Add on the fly model loading to requests

2024-06-04 13:35:48 -04:00 · 2024-06-04 13:35:48 -04:00 · 279e900ea5
commit 279e900ea5
parent ff15eed85d
2 changed files with 49 additions and 1 deletions
--- a/endpoints/OAI/router.py
+++ b/endpoints/OAI/router.py
@ -1,5 +1,6 @@
 import asyncio
 import pathlib
+from loguru import logger
 from fastapi import APIRouter, Depends, HTTPException, Header, Request
 from sse_starlette import EventSourceResponse
 from sys import maxsize
@ -118,7 +119,7 @@ async def completion_request(
 # Chat completions endpoint
@router.post(
    "/v1/chat/completions",
-    dependencies=[Depends(check_api_key), Depends(check_model_container)],
+    dependencies=[Depends(check_api_key)],
 )
 async def chat_completion_request(
    request: Request, data: ChatCompletionRequest
@ -129,6 +130,52 @@ async def chat_completion_request(
    If stream = true, this returns an SSE stream.
    """

+    if data.model is not None and (
+        model.container is None or model.container.get_model_path().name != data.model
+    ):
+        adminValid = False
+        if "x_admin_key" in request.headers.keys():
+            try:
+                await check_admin_key(
+                    x_admin_key=request.headers.get("x_admin_key"), authorization=None
+                )
+                adminValid = True
+            except HTTPException:
+                pass
+
+        if not adminValid and "authorization" in request.headers.keys():
+            try:
+                await check_admin_key(
+                    x_admin_key=None, authorization=request.headers.get("authorization")
+                )
+                adminValid = True
+            except HTTPException:
+                pass
+
+        if adminValid:
+            logger.info(
+                f"New request for {data.model} which is not loaded, proper admin key provided, loading new model"
+            )
+
+            model_path = pathlib.Path(
+                unwrap(config.model_config().get("model_dir"), "models")
+            )
+            model_path = model_path / data.model
+
+            if not model_path.exists():
+                error_message = handle_request_error(
+                    "Could not find the model path for load.
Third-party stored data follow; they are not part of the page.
With ωB97X-D3(BJ), we obtain for gaseous Sn(OH)(Me-amd) (name: (N,N'-dimethylacetamidinato)(hydroxo)tin) a d(Sn–O) of 1.992 Å, a centre-to-ligand Sn–N distance of 2.242 Å, a N–Sn–N valence angle of 59 degrees and a θ_N-Sn-O of 96 degrees.
Calculations on the third transition state in the aqueous cleavage of the Sn-O bond of Sn(OH)3-OZn(OH)(H2O)2 (a cluster model of an oxide of In, Ga, Zn or Sn, such as IGZO or ITO) by HF2⁻ (3 further explicit waters, etchant at 1 mol/L, a path on which the metal first binds the new group; at this point: Sn-O breaks) with B3LYP-D4/C-PCM yield a Sn(central)–O(leaving) bond length of 3.325 Å and a modulus of the imaginary frequency ω_i of 61 cm^-1.
Calculations on gaseous SnOF⁺ (singlet, cation of: fluorooxotin) with ωB97X-D3(BJ) (remark: a ground state's spin is unsure) yield a d(Sn–O) of 1.774 Å, a d(Sn–F) of 1.829 Å and a θ_F-Sn-O of 180 degrees.
Calculations on the transition state in the aqueous cleavage of the Sn-O bond of Sn(OH)3-OSn(OH)3 (a cluster model of SnO2) by OH⁻ (6 further explicit waters, etchant at 1 mol/L, hydrolysis; at this point: Sn-O breaks) with B3LYP-D4/C-PCM yield a Sn(central)–O(leaving) bond length of 3.180 Å and a modulus of the imaginary frequency ω_i of 90 cm^-1.
Calculations on TS1 for Sn-O cleavage of Sn(OH)3-OSn(OH)3 (SnO2 cluster model) by aqueous Cl⁻ (3 further explicit waters, etchant at 1 mol/L, a path on which the metal first binds the new group; at this point: Sn-Cl forms) with B3LYP-D4/C-PCM yield a Sn(central)–O(leaving) bond length of 2.144 Å, a modulus of the imaginary frequency ω_i of 64 cm^-1, a length of the partially formed Sn-Cl bond of 3.378 Å and an entering group–reaction centre–leaving group angle of 62 degrees.
Calculations on the second transition state in the aqueous cleavage of the Sn-O bond of Sn(OH)3-OGa(OH)2(H2O) (a cluster model of an oxide of In, Ga, Zn or Sn, such as IGZO or ITO) by HCl (3 further explicit waters, etchant at 1 mol/L, its parts already together, a path on which the metal first binds the new group; at this point: 2 H transfers) with B3LYP-D4/C-PCM yield a Sn(central)–O(leaving) bond length of 2.086 Å and a modulus of the imaginary frequency ω_i of 768 cm^-1.
Calculations on the intermediate species in Sn–O bond rupture via HF attack on Sn(OH)3-OSn(OH)3 (a molecular model of SnO2) in aqueous medium (3 further explicit waters, etchant at 1 mol/L, a path on which the metal first binds the new group; at this point: with the bond whole and a new group other than water on the metal) with B3LYP-D4/C-PCM yield a Sn(central)–O(leaving) bond length of 2.154 Å, a Sn–F bond distance (new bond) of 2.017 Å and an angle between the newly bound group and the leaving group at the reaction center of 170 degrees.
With ωB97X-D3(BJ), we obtain for gaseous Sn(OEt)⁻ (triplet, anion of: ethoxotin) a d(Sn–O) of 2.083 Å.
With B3LYP-D4/C-PCM, we obtain for the third transition state in the aqueous cleavage of the Sn-O bond of Sn(OH)3-OSn(OH)3 (a cluster model of SnO2) by H2O2 (keeping its O-O bond) (3 further explicit waters, etchant at 1 mol/L, a path on which the metal first binds the new group; at this point: Sn-O breaks) a Sn(central)–O(leaving) bond length of 3.203 Å and a modulus of the imaginary frequency ω_i of 55 cm^-1.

Fe3Ni2 (space group P4/mmm) by r²SCAN, quasi-harmonic to first order => r²SCAN orientation-averaged coefficient of linear thermal expansion at 300 K 12.9 10⁻⁶/K, r²SCAN mean coefficient of linear thermal expansion (CLTE) between 300 and 1000 K 13.9 10⁻⁶/K, thermodynamic Gruneisen parameter γth at T = 300 K from the r2SCAN meta-GGA 2.06, r2SCAN thermal pressure coefficient at 300 K 7.01 MPa/K
FeCo2Sn3 (space group Pmma, orthorhombic) by r²SCAN, quasi-harmonic to first order => r²SCAN orientation-averaged coefficient of linear thermal expansion at 300 K 15.4 10⁻⁶/K, r²SCAN mean coefficient of linear thermal expansion (CLTE) between 300 and 1000 K 16.0 10⁻⁶/K, thermodynamic Gruneisen parameter γth at T = 300 K from the r2SCAN meta-GGA 1.97, r2SCAN thermal pressure coefficient at 300 K 4.48 MPa/K
SrV2O5 (space group Pmmn, orthorhombic) by r²SCAN, quasi-harmonic to first order => r²SCAN orientation-averaged coefficient of linear thermal expansion at 300 K 9.6 10⁻⁶/K, r²SCAN mean coefficient of linear thermal expansion (CLTE) between 300 and 1000 K 10.9 10⁻⁶/K, thermodynamic Gruneisen parameter γth at T = 300 K from the r2SCAN meta-GGA 0.70, r2SCAN thermal pressure coefficient at 300 K 1.62 MPa/K
chalcopyrite cadmium silicon arsenide by r²SCAN, quasi-harmonic to first order => r²SCAN orientation-averaged coefficient of linear thermal expansion at 300 K 5.98 10⁻⁶/K, r²SCAN mean coefficient of linear thermal expansion (CLTE) between 300 and 1000 K 6.6 10⁻⁶/K, thermodynamic Gruneisen parameter γth at T = 300 K from the r2SCAN meta-GGA 0.77, r2SCAN thermal pressure coefficient at 300 K 1.20 MPa/K
CaAs2O6 (space group P-31m) by r²SCAN, quasi-harmonic to first order => r²SCAN orientation-averaged coefficient of linear thermal expansion at 300 K 6.33 10⁻⁶/K, r²SCAN mean coefficient of linear thermal expansion (CLTE) between 300 and 1000 K 7.9 10⁻⁶/K, thermodynamic Gruneisen parameter γth at T = 300 K from the r2SCAN meta-GGA 0.90, r2SCAN thermal pressure coefficient at 300 K 2.23 MPa/K, coefficient of thermal expansion αa in the a direction at 300 K calculated with r2SCAN 5.4 10⁻⁶/K, axial thermal expansivity along b at T = 300 K from r²SCAN 5.4 10⁻⁶/K
SmFe2Ge2 (space group I4/mmm, tetragonal) by r²SCAN, quasi-harmonic to first order => r²SCAN orientation-averaged coefficient of linear thermal expansion at 300 K 12.7 10⁻⁶/K, r²SCAN mean coefficient of linear thermal expansion (CLTE) between 300 and 1000 K 13.4 10⁻⁶/K, thermodynamic Gruneisen parameter γth at T = 300 K from the r2SCAN meta-GGA 1.80, r2SCAN thermal pressure coefficient at 300 K 4.10 MPa/K
TaMo3Ga2C2 (space group P3m1, trigonal) by r²SCAN, quasi-harmonic to first order => r²SCAN orientation-averaged coefficient of linear thermal expansion at 300 K 7.7 10⁻⁶/K, r²SCAN mean coefficient of linear thermal expansion (CLTE) between 300 and 1000 K 8.52 10⁻⁶/K, thermodynamic Gruneisen parameter γth at T = 300 K from the r2SCAN meta-GGA 1.74, r2SCAN thermal pressure coefficient at 300 K 4.56 MPa/K
spinel Y2MgTe4 by r²SCAN, quasi-harmonic to first order => r²SCAN orientation-averaged coefficient of linear thermal expansion at 300 K 7.7 10⁻⁶/K, r²SCAN mean coefficient of linear thermal expansion (CLTE) between 300 and 1000 K 8.1 10⁻⁶/K, thermodynamic Gruneisen parameter γth at T = 300 K from the r2SCAN meta-GGA 0.87, r2SCAN thermal pressure coefficient at 300 K 0.99 MPa/K
cadmium cyanamide (space group R-3m, rhombohedral) by r²SCAN, quasi-harmonic to first order => r²SCAN orientation-averaged coefficient of linear thermal expansion at 300 K 10.3 10⁻⁶/K, r²SCAN mean coefficient of linear thermal expansion (CLTE) between 300 and 1000 K 11.2 10⁻⁶/K, thermodynamic Gruneisen parameter γth at T = 300 K from the r2SCAN meta-GGA 1.26, r2SCAN thermal pressure coefficient at 300 K 2.73 MPa/K
geikielite (magnesium titanate) by r²SCAN, quasi-harmonic to first order => r²SCAN orientation-averaged coefficient of linear thermal expansion at 300 K 8.1 10⁻⁶/K, r²SCAN mean coefficient of linear thermal expansion (CLTE) between 300 and 1000 K 9.9 10⁻⁶/K, thermodynamic Gruneisen parameter γth at T = 300 K from the r2SCAN meta-GGA 1.42, r2SCAN thermal pressure coefficient at 300 K 4.17 MPa/K [expt.: linear thermal expansion coefficient = 9.2 10⁻⁶/K (313 to 673 K, commercial dielectric ceramic grade)]
MoCoSi (space group Pnma) by r²SCAN, quasi-harmonic to first order => r²SCAN orientation-averaged coefficient of linear thermal expansion at 300 K 5.86 10⁻⁶/K, r²SCAN mean coefficient of linear thermal expansion (CLTE) between 300 and 1000 K 6.4 10⁻⁶/K, thermodynamic Gruneisen parameter γth at T = 300 K from the r2SCAN meta-GGA 1.44, r2SCAN thermal pressure coefficient at 300 K 4.21 MPa/K
HfZr4C4 (space group P-1, triclinic) by r²SCAN, quasi-harmonic to first order => r²SCAN orientation-averaged coefficient of linear thermal expansion at 300 K 5.3 10⁻⁶/K, r²SCAN mean coefficient of linear thermal expansion (CLTE) between 300 and 1000 K 6.3 10⁻⁶/K, thermodynamic Gruneisen parameter γth at T = 300 K from the r2SCAN meta-GGA 1.32, r2SCAN thermal pressure coefficient at 300 K 2.97 MPa/K
L21 Fe2VAl by r²SCAN, quasi-harmonic to first order => r²SCAN orientation-averaged coefficient of linear thermal expansion at 300 K 6.6 10⁻⁶/K, r²SCAN mean coefficient of linear thermal expansion (CLTE) between 300 and 1000 K 7.4 10⁻⁶/K, thermodynamic Gruneisen parameter γth at T = 300 K from the r2SCAN meta-GGA 1.51, r2SCAN thermal pressure coefficient at 300 K 4.66 MPa/K
Mg2ZnS3 (space group Cmc21, orthorhombic) by r²SCAN+rVV10, quasi-harmonic to first order => r²SCAN orientation-averaged coefficient of linear thermal expansion at 300 K 5.4 10⁻⁶/K, r²SCAN mean coefficient of linear thermal expansion (CLTE) between 300 and 1000 K 6.5 10⁻⁶/K, thermodynamic Gruneisen parameter γth at T = 300 K from the r2SCAN meta-GGA 0.63, r2SCAN thermal pressure coefficient at 300 K 1.07 MPa/K
LaFe2P2 (space group I4/mmm) by r²SCAN, quasi-harmonic to first order => r²SCAN orientation-averaged coefficient of linear thermal expansion at 300 K 11.1 10⁻⁶/K, r²SCAN mean coefficient of linear thermal expansion (CLTE) between 300 and 1000 K 11.8 10⁻⁶/K, thermodynamic Gruneisen parameter γth at T = 300 K from the r2SCAN meta-GGA 1.364, r2SCAN thermal pressure coefficient at 300 K 3.04 MPa/K
IrSb2 (space group P21/c, monoclinic) by r²SCAN+rVV10, quasi-harmonic to first order => r²SCAN orientation-averaged coefficient of linear thermal expansion at 300 K 6.2 10⁻⁶/K, r²SCAN mean coefficient of linear thermal expansion (CLTE) between 300 and 1000 K 6.5 10⁻⁶/K, thermodynamic Gruneisen parameter γth at T = 300 K from the r2SCAN meta-GGA 1.39, r2SCAN thermal pressure coefficient at 300 K 2.46 MPa/K
Mg3IrO6 (space group R-3, rhombohedral) by r²SCAN, quasi-harmonic to first order => r²SCAN orientation-averaged coefficient of linear thermal expansion at 300 K 9.2 10⁻⁶/K, r²SCAN mean coefficient of linear thermal expansion (CLTE) between 300 and 1000 K 11.1 10⁻⁶/K, thermodynamic Gruneisen parameter γth at T = 300 K from the r2SCAN meta-GGA 1.35, r2SCAN thermal pressure coefficient at 300 K 3.85 MPa/K
Y2Mo2C3 (space group C2/m, monoclinic) by r²SCAN, quasi-harmonic to first order => r²SCAN orientation-averaged coefficient of linear thermal expansion at 300 K 5.7 10⁻⁶/K, r²SCAN mean coefficient of linear thermal expansion (CLTE) between 300 and 1000 K 6.77 10⁻⁶/K, thermodynamic Gruneisen parameter γth at T = 300 K from the r2SCAN meta-GGA 1.23, r2SCAN thermal pressure coefficient at 300 K 2.72 MPa/K
chalcopyrite copper aluminum ditelluride by r²SCAN, quasi-harmonic to first order => r²SCAN orientation-averaged coefficient of linear thermal expansion at 300 K 9.3 10⁻⁶/K, r²SCAN mean coefficient of linear thermal expansion (CLTE) between 300 and 1000 K 9.8 10⁻⁶/K, thermodynamic Gruneisen parameter γth at T = 300 K from the r2SCAN meta-GGA 1.09, r2SCAN thermal pressure coefficient at 300 K 1.54 MPa/K [expt.: linear thermal expansion coefficient = 9.13 10⁻⁶/K (chalcopyrite, powder, 298 K, average over directions, (2a+c)/3, X-ray diffraction)]
In4AsP3 (space group Amm2, orthorhombic) by r²SCAN, quasi-harmonic to first order => r²SCAN orientation-averaged coefficient of linear thermal expansion at 300 K 5.1 10⁻⁶/K, r²SCAN mean coefficient of linear thermal expansion (CLTE) between 300 and 1000 K 5.7 10⁻⁶/K, thermodynamic Gruneisen parameter γth at T = 300 K from the r2SCAN meta-GGA 0.69, r2SCAN thermal pressure coefficient at 300 K 0.98 MPa/K
lithium orthoplumbate (space group Cmcm, orthorhombic) by r²SCAN, quasi-harmonic to first order => r²SCAN orientation-averaged coefficient of linear thermal expansion at 300 K 15.1 10⁻⁶/K, r²SCAN mean coefficient of linear thermal expansion (CLTE) between 300 and 1000 K 19.0 10⁻⁶/K, thermodynamic Gruneisen parameter γth at T = 300 K from the r2SCAN meta-GGA 1.08, r2SCAN thermal pressure coefficient at 300 K 3.03 MPa/K
Ni2Ir (space group Cmcm, orthorhombic) by r²SCAN, quasi-harmonic to first order => r²SCAN orientation-averaged coefficient of linear thermal expansion at 300 K 9.91 10⁻⁶/K, r²SCAN mean coefficient of linear thermal expansion (CLTE) between 300 and 1000 K 10.2 10⁻⁶/K, thermodynamic Gruneisen parameter γth at T = 300 K from the r2SCAN meta-GGA 2.03, r2SCAN thermal pressure coefficient at 300 K 6.83 MPa/K
AlTi3N2 (space group P63/mmc, hexagonal) by r²SCAN, quasi-harmonic to first order => r²SCAN orientation-averaged coefficient of linear thermal expansion at 300 K 7.5 10⁻⁶/K, r²SCAN mean coefficient of linear thermal expansion (CLTE) between 300 and 1000 K 8.9 10⁻⁶/K, thermodynamic Gruneisen parameter γth at T = 300 K from the r2SCAN meta-GGA 1.53, r2SCAN thermal pressure coefficient at 300 K 4.18 MPa/K
sphalerite (zinc sulfide) by r²SCAN, quasi-harmonic to first order => r²SCAN orientation-averaged coefficient of linear thermal expansion at 300 K 7.1 10⁻⁶/K, r²SCAN mean coefficient of linear thermal expansion (CLTE) between 300 and 1000 K 8.0 10⁻⁶/K, thermodynamic Gruneisen parameter γth at T = 300 K from the r2SCAN meta-GGA 0.87, r2SCAN thermal pressure coefficient at 300 K 1.65 MPa/K [expt.: linear thermal expansion coefficient = 6.5 10⁻⁶/K (polycrystal, CVD, treated at high temperature and pressure), Grüneisen parameter = -0.14 (zincblende, low-temperature limit, from thermal expansion)]
WNi6Al (space group P4/mmm, tetragonal) by r²SCAN, quasi-harmonic to first order => r²SCAN orientation-averaged coefficient of linear thermal expansion at 300 K 9.61 10⁻⁶/K, r²SCAN mean coefficient of linear thermal expansion (CLTE) between 300 and 1000 K 10.3 10⁻⁶/K, thermodynamic Gruneisen parameter γth at T = 300 K from the r2SCAN meta-GGA 1.87, r2SCAN thermal pressure coefficient at 300 K 6.41 MPa/K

Check model name.",
+                    exc_info=False,
+                ).error.message
+
+                raise HTTPException(400, error_message)
+
+            await model.load_model(model_path)
+        else:
+            logger.info(f"No valid admin key found to change loaded model, ignoring")
+    else:
+        await check_model_container()
+
    if model.container.prompt_template is None:
        error_message = handle_request_error(
            "Chat completions are disabled because a prompt template is not set.",
--- a/endpoints/OAI/types/chat_completion.py
+++ b/endpoints/OAI/types/chat_completion.py
@ -47,6 +47,7 @@ class ChatCompletionRequest(CommonCompletionRequest):
    add_generation_prompt: Optional[bool] = True
    template_vars: Optional[dict] = {}
    response_prefix: Optional[str] = None
+    model: Optional[str] = None


 class ChatCompletionResponse(BaseModel):